Trained with 5X more data than DLSS 3, DLSS 3.5 recognizes different ray-traced effects to make smarter decisions about using temporal and spatial data, and to retain high frequency information for superior-quality upscaling.

Trained using offline-rendered images, which require far more computational power than can be delivered during a real-time game, Ray Reconstruction recognizes lighting patterns from training data, such as that of global illumination or ambient occlusion, and recreates it in-game as you play. The results are superior to using hand-tuned denoisers.

In the following scene from Cyberpunk 2077, the inaccurate headlight illumination which surrounds the car is a result of the hand-tuned denoiser pulling in inaccurate lighting effects from previous frames. DLSS 3.5 accurately generates lighting, so you can make out the beam of the headlights, and see light reflect on the curb in front of the car.

With DLSS 3.5, we're delivering a faster, better experience as a free upgrade, building upon the much-loved enhancements already available in your favorite games.

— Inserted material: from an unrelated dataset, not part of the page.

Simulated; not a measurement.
{"material": "amorphous HfSiO₄ on monolayer WSe₂", "family": "amorphous insulators on monolayer channels", "design": {"channel": "WSe2", "host": "Hf", "guest": "Si", "share": 0.5, "nitrogen": 0}, "what": "one periodic stack of amorphous HfSiO₄ and monolayer WSe₂, with two interfaces", "formula": "Hf21W12H8O88Se24Si21", "method": "A stack is periodic, with one perfect trigonal prismatic sheet of 12 formula units between the two faces of a film of the insulator. The film was melted and quenched alone by the learned potential PET-MAD, with every mass set to 25 u, and four hydrogens on each face, which extra anions balance (two H₂O in an oxide). Restraints kept it within 21 Å, the anions apart, and each hydrogen on an anion near its face. That potential, with D3's dispersion, laid the sheet on the film and set the stack's height. Then r²SCAN+rVV10 relaxed its atoms for up to about eight steps at Γ, and r²SCAN at one other k-point lined up the sheet and the film's middle by the potentials at their atoms. The insulator's edges are medians over 6 cells of the glass alone, which PET-MAD quenched and r²SCAN relaxed. They are from PBE0 with 1/ε∞ of exact exchange, in one snapshot of PET-MAD's zero-point and 300 K vibrations. The sheet is cut from the 2H crystal, as r²SCAN+rVV10 relaxes that. Its edges are the free sheet's in HSE06, each moved as spin–orbit coupling moves r²SCAN's. The code is our DFT code, but for the crystal, the spin–orbit shifts and the glass's ε∞, which are VASP's.", "check_against_measurements": {"summary": "This method failed its check, against 20 barriers for holes by photoemission on MoS₂ and WS₂ of one or more layers. A change of insulator was 1.31 eV off (root mean square), where 0.5 was allowed and predicting no change gives 1.28. The values were 1.0 eV off, and the worst, one each of TiO₂ and ZnO, 2.5 eV. Three changes of channel on silica were 0.95 eV off, against 0.57. Six conduction edges by internal photoemission were from 0.4 eV too low to 1.4 eV too high. These figures are from before hydrogen was tethered to the anions in the melt. The channel's gap, which the barrier for electrons subtracts, is unchecked, as are the density, the permittivity and the bonds.", "properties": {}}, "caveats": ["The barriers rest on the dipoles of the film's faces, which the potential and the assumed amount of hydrogen set, and the standard errors leave that out. The potential feels no long-range field, and nothing keeps a film unpolarised. So a stack's barriers are for the film's middle, between faces whose own can differ by 2 eV. An insulator that is grown on a sheet may meet it quite differently, and its screening of the sheet's gap isn't included.", "A stack has a gap if r²SCAN gives it over 0.3 eV at its one k-point. The others are averaged in, and the mean is unsound if they are the majority.", "By our own rule, a cell is partly crystallised if its cations' strongest Bragg peak is over half a perfect crystal's. Glassy ones have 0.15 to 0.4 of it, and some lie between.", "The hybrid's gaps of these glasses can miss those of real films by about 2 eV either way. Silica's is 9.9 eV against a measured 8.9 (Afanas'ev and Stesmans, 2000).", "The quick quench leaves defects in some films, such as molecules of water, or silicon with under four anions."], "against_photoemission": "This very pair wasn't compared. In the check's SiO₂ on multilayer WSe₂, the insulator's conduction edge over the channel's valence edge is 0.41 eV below one group's measured value. This design may miss by another amount.", "this_stack": {"electron_barrier_ev": 1.083, "hole_barrier_ev": 4.715, "r2scan_gap_at_one_k_point_ev": 2.185}, "mean_of_all_stacks": {"electron_barrier_ev": 1.395, "hole_barrier_ev": 4.403, "percent_with_a_gap": 100.0}, "partly_crystallised": false, "strongest_bragg_peak_of_the_cations": 0.247, "closest_pair_across_without_hydrogen": {"atoms": "Se–O", "angstrom": 3.0}, "hydrogens_on_no_anion": 0, "oxygens_with_two_or_more_hydrogens": 0, "silicons_with_under_four_anions": 0, "quench_ps": 13.8, "structure_from_learned_potential": {"lattice_angstrom": [[11.424, 0.0, 0.0], [-5.712, 9.894, 0.0], [0.0, 0.0, 25.567]], "sites_fractional": [["W", 0.1514, 0.6529, 0.0724], ["Se", 0.8186, 0.3184, 0.0074], ["Se", 0.8177, 0.3193, 0.1371], ["W", 0.3184, 0.9867, 0.0723], ["Se", 0.9856, 0.6535, 0.007], ["Se", 0.9847, 0.6526, 0.1373], ["W", 0.1503, 0.151, 0.0729], ["Se", 0.818, 0.8201, 0.0083], ["Se", 0.8181, 0.8176, 0.1375], ["W", 0.3176, 0.4859, 0.073], ["Se", 0.9839, 0.1508, 0.0086], ["Se", 0.9846, 0.1523, 0.1382], ["W", 0.4844, 0.8186, 0.0727], ["Se", 0.1515, 0.4855, 0.0077], ["Se", 0.1513, 0.4869, 0.1379], ["W", 0.4843, 0.3183, 0.0723], ["Se", 0.1517, 0.9862, 0.0073], ["Se", 0.1516, 0.9854, 0.1379], ["W", 0.6508, 0.6525, 0.0723], ["Se", 0.3171, 0.3187, 0.0078], ["Se", 0.3167, 0.3176, 0.1374], ["W", 0.8181, 0.9853, 0.0735], ["Se", 0.4839, 0.6517, 0.0077], ["Se", 0.4851, 0.6523, 0.1375], ["W", 0.6506, 0.1524, 0.0724], ["Se", 0.3184, 0.8194, 0.0074], ["Se", 0.318, 0.82, 0.1373], ["W", 0.8192, 0.4865, 0.0718], ["Se", 0.4851, 0.1526, 0.007], ["Se", 0.4848, 0.153, 0.1375], ["W", 0.9857, 0.8198, 0.0725], ["Se", 0.6515, 0.486, 0.0071], ["Se", 0.6523, 0.4859, 0.1361], 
889, 394, 394, 365, 315, 288, 285, 263, 250, 207, 174, 151, 135, 98, 74, 67, 64, 42, 32, 18]}, "positions_Å": "O38 4.81 9.23 17.39; Mo73 4.86 10.51 16.27; O100 9.15 9.28 17.32; H101 8.45 8.75 17.75; Mo106 5.07 8.03 19.40; O107 5.29 7.16 20.79; Cl108 3.23 9.26 19.94; Cl109 3.84 6.53 18.20; Cl110 6.45 9.82 19.85; Cl111 6.94 7.19 18.16"}, "notes_on_the_binding": ["HSE06-D3(BJ)'s values are less sure, since the program warned of the surface alone and the bound molecule (dispersion reference change)."], "reactions": [{"sort": "scission of its Mo–Cl bond", "equation": "MoOCl₄ → MoOCl₃* + Cl*", "outcome": "DFT joined no sound path from the reactants to the product. Nor did it find a saddle near the proposed top.", "doubts": ["Some of these results are doubtful; see the notes after them."], "values": [{"quantity": "barrier, from the bound molecule to the constrained top", "eV": {"r²SCAN+rVV10": 0.64, "HSE06-D3(BJ)": 0.79, "optB88-vdW": 0.66, "rev-vdW-DF2": 0.58, "ωB97M-V": 0.7}, "agreement": "The slab's 5 methods with dispersion span 0.21 eV, or 33% of r²SCAN+rVV10's value."}, {"quantity": "energy of the constrained top, from the reactants apart", "eV": {"r²SCAN+rVV10": -0.31, "HSE06-D3(BJ)": -0.19, "optB88-vdW": -0.32, "rev-vdW-DF2": -0.2, "ωB97M-V": -0.17}, "agreement": "The slab's 5 methods with dispersion agree on the sign, and span 0.15 eV, or 48% of r²SCAN+rVV10's value."}, {"quantity": "reaction energy with all the products on the surface, from the reactants apart", "eV": {"r²SCAN+rVV10": -1.01, "HSE06-D3(BJ)": -0.93, "optB88-vdW": -1.06, "rev-vdW-DF2": -0.85, "ωB97M-V": -0.85}, "agreement": "The slab's 5 methods with dispersion agree on the sign, and span 0.21 eV, or 21% of r²SCAN+rVV10's value."}], "notes": ["HSE06-D3(BJ)'s values are less sure, since the program warned of the surface before the step and the surface after the step (dispersion reference change)."], "states": [{"state": "the constrained top", "lengths_Å": {"Mo106–O3": 1.96, "Cl109–Mo13": 2.45, "Mo106–Cl109": 3.06, "O3–Mo13": 1.83}, "bonded_neighbours_Å": {"O3": "Mo13 1.83, Mo106 1.96", "Mo13": "O23 1.69, O3 1.83, O8 1.84, O35 1.99, O103 2.33, Cl109 2.45", "Mo106": "O107 1.66, O3 1.96, Cl110 2.23, Cl111 2.30, Cl108 2.31", "Cl109": "Mo13 2.45"}, "bader_charges_e": {"O3": -1.0, "Mo13": 2.77, "Mo106": 2.49, "Cl109": -0.57}, "gap_eV": {"r²SCAN+rVV10": 1.8, "HSE06-D3(BJ)": 2.68}, "dipole_e_Å": 0.41}, {"state": "the surface after the step", "is": "a minimum", "energy_eV": -1.01, "lengths_Å":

Thanks to RTX, you effectively have the power of 2 computers in your PC or laptop - the first, an Nvidia supercomputer that trains the DLSS AI model with billions of data points, to boost performance and image quality. And the second, your GeForce RTX graphics card, with dedicated tensor cores to execute the AI model in real-time, plus specialized RT Cores, innovations such as Shader Execution Reordering, and the raw power of each RTX GPU, delivering best-in-class ray tracing.